8. System Test: Verify that your implementation works on mazes m1-m3. Remember you can run the code with a given maze file by providing it as an argument to build_run_turtle.sh: ./build_run_turtle.sh [mazefile]
   to give some time management flexiblity, this code shall compile and execute, causing the turtle to move at least one square. It shall also conform to the statechart. HOWEVER, if it does not actually solve the maze you will still get full credit for this project. (You'll want to fix that in the next project phase, and we suggest you try to fix it now, but this prevents there being an all-nighter debugging session between you and a hand-in. Caution -- if you take this as license to ignore writing code and ignore fixing mistakes in your algorithm/design the next project phase will have a high workload.)
9. Writeup: Answer the following questions in a writeup:
   • Your name. (If they are printed out, the file name info is lost.)
   • Q1. Include screenshots of the turtle attempting to solve m1, m2, and m3.
   • Q2. Did you solve m1, m2, m3? If not, briefly describe the behavior that seems to be causing the maze solution(s) to fail.
   • Q3. Did your turtle succeed in solving all of the other mazes?

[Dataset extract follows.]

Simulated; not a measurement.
{"material": "amorphous Al₅₁Si₄₄La₅ oxynitride with 15% N", "family": "silicate, aluminate and oxynitride glasses", "design": {"Al": 51, "Mg": 0, "Sr": 0, "La": 5, "Y": 0, "Sc": 0, "Ta": 0, "Ti": 0, "nitrogen": 15}, "nominal_atomic_percent": {"Al": 19.61, "Si": 16.92, "La": 1.92, "O": 52.31, "N": 9.23}, "method": "One small cell of this glass, which a learned potential quenched from the melt. r²SCAN in the DFT code relaxed the atoms without spin, in a cell whose volume the potential had set, and HSE06 was run on the result. A gap lies between a cell's highest filled and lowest empty levels at Γ, so tail and defect states count. The formation energy is from the elements' crystals and O₂ and N₂ molecules, with no correction. The quench is many orders of magnitude faster than any real melt's, and the glass has no hydrogen or pores, so a deposited film may be denser or lighter. This composition may crystallise, unmix or lose nitrogen when it is really melted.", "check_against_measurements": "None of these values has been checked against measurements.", "atoms_in_the_cell": {"Al": 16, "La": 1, "N": 7, "O": 43, "Si": 14}, "shows_crystalline_order": false, "formation_energy_ev_per_atom": -2.752, "r2scan_gap_ev": 3.212, "hse06_gap_ev": 4.169, "relaxation": {"converged": true, "steps": 6, "energy_change_ev": -0.09, "largest_force_left_ev_per_angstrom": 0.02}, "structure_from_the_learned_potential": {"cubic_cell_side_angstrom": 10.038, "positions_angstrom": {"Al": [[3.462, 2.289, 9.95], [8.192, 9.956, 1.874], [3.002, 4.243, 7.661], [7.99, 7.313, 2.657], [9.166, 2.329, 2.999], [0.013, 0.266, 7.165], [2.684, 9.754, 6.343], [9.848, 7.054, 7.689], [1.775, 2.421, 5.055], [5.419, 6.299, 7.723], [3.551, 4.518, 4.515], [7.999, 4.635, 1.253], [0.511, 7.31, 1.396], [7.831, 7.864, 5.957], [5.405, 9.096, 6.716], [2.795, 7.018, 6.5]], "La": [[0.088, 5.504, 4.416]], "N": [[7.858, 4.399, 5.109], [6.251, 2.031, 4.745], [6.721, 2.084, 8.466], [4.262, 3.373, 8.637], [9.516, 1.306, 8.674], [1.752, 1.385, 0.009], [9.687, 3.701, 0.436]], "O": [[1.589, 5.653, 0.872], [8.516, 1.291, 6.35], [7.711, 3.47, 2.729], [1.399, 8.538, 0.367], [7.139, 0.329, 0.555], [6.78, 6.285, 1.714], [1.123, 6.58, 6.675], [6.168, 7.422, 6.597], [6.357, 4.725, 7.539], [3.124, 3.433, 1.147], [2.149, 8.599, 5.106], [4.332, 0.361, 5.732], [9.223, 8.649, 7.008], [3.157, 6.327, 4.867], [6.904, 9.488, 5.558], [8.463, 6.243, 6.913], [4.663, 1.039, 0.007], [8.39, 0.833, 3.68], [1.384, 0.997, 6.046], [4.869, 0.484, 3.02], [5.995, 9.622, 8.241], [8.417, 7.262, 4.398], [6.875, 8.841, 2.798], [3.388, 2.273, 4.262], [9.451, 1.339, 1.523], [1.544, 7.34, 2.915], [5.554, 6.575, 9.378], [1.531, 4.317, 8.575], [9.132, 8.44, 1.774], [4.235, 8.134, 3.51], [3.775, 5.811, 7.349], [5.019, 8.3, 1.146], [2.382, 4.709, 3.209], [9.212, 5.936, 2.102], [6.69, 4.176, 0.107], [0.391, 2.912, 4.059], [2.52, 3.854, 5.933], [9.904, 6.358, 9.33], [3.731, 8.433, 7.056], [4.126, 5.881, 1.529], [5.244, 4.376, 4.09], [1.569, 9.552, 7.954], [8.707, 3.672, 7.561]], "Si": [[5.929, 3.566, 8.841], [6.694, 3.656, 4.176], [2.753, 7.652, 3.924], [6.106, 0.683, 9.397], [1.641, 9.835, 9.56], [0.083, 2.027, 0.107], [5.38, 6.705, 0.905], [5.261, 9.003, 2.582], [7.826, 4.737, 6.709], [0.611, 4.916, 9.735], [7.494, 0.888, 5.07], [2.854, 4.89, 1.673], [4.695, 1.327, 4.414], [8.29, 2.123, 7.864]]}}, "structure_relaxed_by_dft": {"cubic_cell_side_angstrom": 10.038, "positions_angstrom": {"Al": [[3.46, 2.292, 9.958], [8.179, 9.931, 1.849], [3.011, 4.254, 7.657], [7.992, 7.31, 2.659], [9.171, 2.319, 2.983], [0.015, 0.278, 7.171], [2.687, 9.758, 6.328], [9.852, 7.056, 7.705], [1.781, 2.43, 5.025], [5.421, 6.307, 7.729], [3.557, 4.553, 4.502], [7.978, 4.628, 1.263], [0.531, 7.31, 1.402], [7.833, 7.859, 5.958], [5.407, 9.098, 6.706], [2.798, 7.032, 6.498]], "La": [[0.084, 5.508, 4.421]], "N": [[7.841, 4.399, 5.127], [6.246, 2.027, 4.744], [6.718, 2.084, 8.499], [4.25, 3.387, 8.653], [9.507, 1.299, 8.676], [1.742, 1.394, 0.001], [9.681, 3.696, 0.429]], "O": [[1.601, 5.654, 0.863], [8.517, 1.298, 6.354], [7.709, 3.463, 2.747], [1.39, 8.556, 0.359], [7.104, 0.302, 0.558], [6.791, 6.288, 1.708], [1.134, 6.592, 6.705], [6.167, 7.422, 6.586], [6.356, 4.731, 7.561], [3.13, 3.42, 1.168], [2.143, 8.598, 5.109], [4.331, 0.354, 5.721], [9.23, 8.648, 7.017], [3.155, 6.344, 4.862], [6.916, 9.487, 5.547], [8.483, 6.233, 6.9], [4.625, 0.998, 10.003], [8.406, 0.833, 3.695], [1.393, 1.012, 6.044], [4.88, 0.489, 2.998], [6.013, 9.6, 8.23], [8.434, 7.266, 4.399], [6.88, 8.829, 2.807], [3.386, 2.26, 4.238], [9.431, 1.327, 1.503], [1.562, 7.354, 2.908], [5.552, 6.599, 9.378], [1.532, 4.309, 8.569], [9.129, 8.418, 1.758], [4.246, 8.164, 3.539], [3.786, 5.816, 7.32], [5.016, 8.296, 1.157], [2.375, 4.714, 3.207], [9.213, 5.923, 2.148], [6.685, 4.163, 0.121], [0.381, 2.923, 4.051], [2.51, 3.874, 5.905], [9.894, 6.341, 9.336], [3.732, 8.444, 7.059], [4.145, 5.86, 1.533], [5.252, 4.388, 4.083], [1.583, 9.559, 7.96], [8.7, 3.667, 7.573]], "Si": [[5.917, 3.568, 8.854], [6.691, 3.653, 4.185], [2.762, 7.671, 3.926], [6.091, 0.663, 9.389], [1.642, 9.846, 9.56], [0.077, 2.027, 0.1], [5.383, 6.709, 0.904], [5.266, 9.006, 2.582], [7.818, 4.736, 6.733], [0.619, 4.906, 9.733], [7.497, 0.892, 5.073], [2.864, 4.879, 1.671], [4.689, 1.316, 4.4], [8.272, 2.118, 7.881]]}}, "run_times": ["a learned potential's quench at 7 K/ps in LAMMPS, 4 melts to a run, 4 runs (398 to 403 atoms): 4,702 to 5,490 s each on 4 vCPUs (AMD EPYC).", "a learned potential's quench of 6 small cells in LAMMPS (78 atoms): 332 s on 4 vCPUs (AMD EPYC).", "r²SCAN relaxation, 6 runs (78 to 83 atoms): 24 to 52 s each on 16 vCPUs (AMD EPYC).", "r²SCAN single point, 6 runs (78 to 83 atoms): 6 to 16 s each on 16 vCPUs (AMD EPYC, Intel Xeon).", "HSE06 single point, 6 runs (78 to 83 atoms): 12 to 20 s each on 16 vCPUs (AMD EPYC)."]}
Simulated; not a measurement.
{"formula": "ZnAlAsSe", "space_group": "R3m", "property": "self-trapping of a carrier as a small polaron", "of": {"carrier": "electron"}, "method": {"name": "r²SCAN supercell at one k-point, searched from several distortions in PBEsol, with the carrier's self-interaction avoided by taking its energy from an orbital of the distorted, neutral cell and its forces from a run with a twentieth of it", "program": "VASP 6.6.1, with our DFT code for the permittivities", "known_error": "In 34 cases in oxides and halides, of which only three were free holes, it agreed with measurement on whether a carrier traps itself."}, "notes": ["A starting distortion around a single atom was calculated for Zn and Al, and for no other element.", "The remaining notes are on the crystal's structure and ground state.", "The gap in r²SCAN is typically 20 to 30% too narrow, by our tests."], "structure": {"cell": {"a": 4.011, "c": 19.629}, "sites": [["Zn", "3a", 0, 0, 0], ["Al", "3a", 0, 0, 0.496], ["As", "3a", 0, 0, 0.1234], ["Se", "3a", 0, 0, 0.6205]], "relaxed_in": "r²SCAN", "starting_structure": "a calculated one, made by putting other elements into a structure from the Materials Project or the Crystallography Open Database and relaxing it with the learned potential PET-OMat"}, "values": {"trapping_energy_eV": 0.0}, "ground_state": {"method": "r²SCAN", "program": "our DFT code", "energy_above_hull_meV_per_atom": 1, "magnetic_order": "none"}, "notes_on_the_results": {"notes": ["The supercell has 48 atoms, and its images lie 10.6 Å apart. In that cell, at one mean-value k-point, away from Γ, VASP relaxed three starting distortions with PBEsol, in which none bound the electron, and then the likeliest of them with r²SCAN. In r²SCAN, at that k-point, the undistorted cell's lowest empty orbital is 35% on Al, 30% on As, 20% on Zn and 14% on Se, counting only what lies within spheres about the atoms, which would miss much of it if it is s-like.", "No self-trapped electron was found. From the likeliest starting structure it spread too far to count as localised in both functionals, even when the forces that it exerts on the atoms were artificially increased. So the trapping energy is given as 0. A large polaron, wider than the cell, isn't ruled out."]}, "run_times": {"this_property": ["Our DFT code, r²SCAN single point (4 atoms, 108 k-points): 3 s on 4 vCPUs (AMD EPYC 9R45).", "Our DFT code, r²SCAN DFPT Γ-point phonons, permittivity and Born charges with their ground state (4 atoms, 196 k-points, further k-points of its own for the field's response): 57 s on 4 vCPUs (Intel Xeon 6975P-C).", "pydefect, finite-size charge corrections: 2 s on 4 vCPUs (AMD EPYC)."]}}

Name any mazes your implementation did not solve. If your turtle did not solve the mazes, why (give us your best guess as to algorithm problem, or describe the behavior that seemed to result in not solving the maze)? How would you change your algorithm so that it could solve the mazes (it's OK to be pretty high level here; we just want you to show you've started thinking about this)?
   • Q4. How useful do you think doing the more formal design process is in terms of creating code that will need less debugging for this project? Why do you think it was useful (be specific) and/or why do you think it was not useful (be specific).
   • Q5. How different is your code than it was from the previous project?
   • Q6. Any problems or things you'd change about this assignment?

Project Handin Checklist:

• Your name. (If the writeups are printed out, the file name info is lost, so put your name and Andrew ID in the document text as well)
• Your brief writeup answering the questions
• Sequence diagrams (even if unchanged)
• High Level Requirements (even if unchanged)
• SD to requirements traceability (even if unchanged)
• Statechart
• Compute function designs
• Requirements to detailed design (statechart + compute function) traceability
• Updated implementation code base
• Screenshots of M1, M2, M3 solution attempted runs (at least show program ran enough to attempt to solve)

Other requirements:

• Use the usual project naming conventions with a prefix of "p07" for items other than source code.
• The writeup shall be in a single acrobat file for ease of navigation.
• Fonts for all diagrams and text shall be rendered at no smaller than 10 point font. Smaller fonts will require a resubmission

The rubric for the project is found here.

• We want a SINGLE acrobat file, not a shower of small files that the TAs have to go through individually.
• The whole hand-in shall be in a single zip that contains a writeup (one .pdf file) and a .zip file with the code (a second file, which is a .zip within the single hand-in .zip file)

Change log:

• 8/28/2022: released.
• 10/20/2023: updated with font size requirement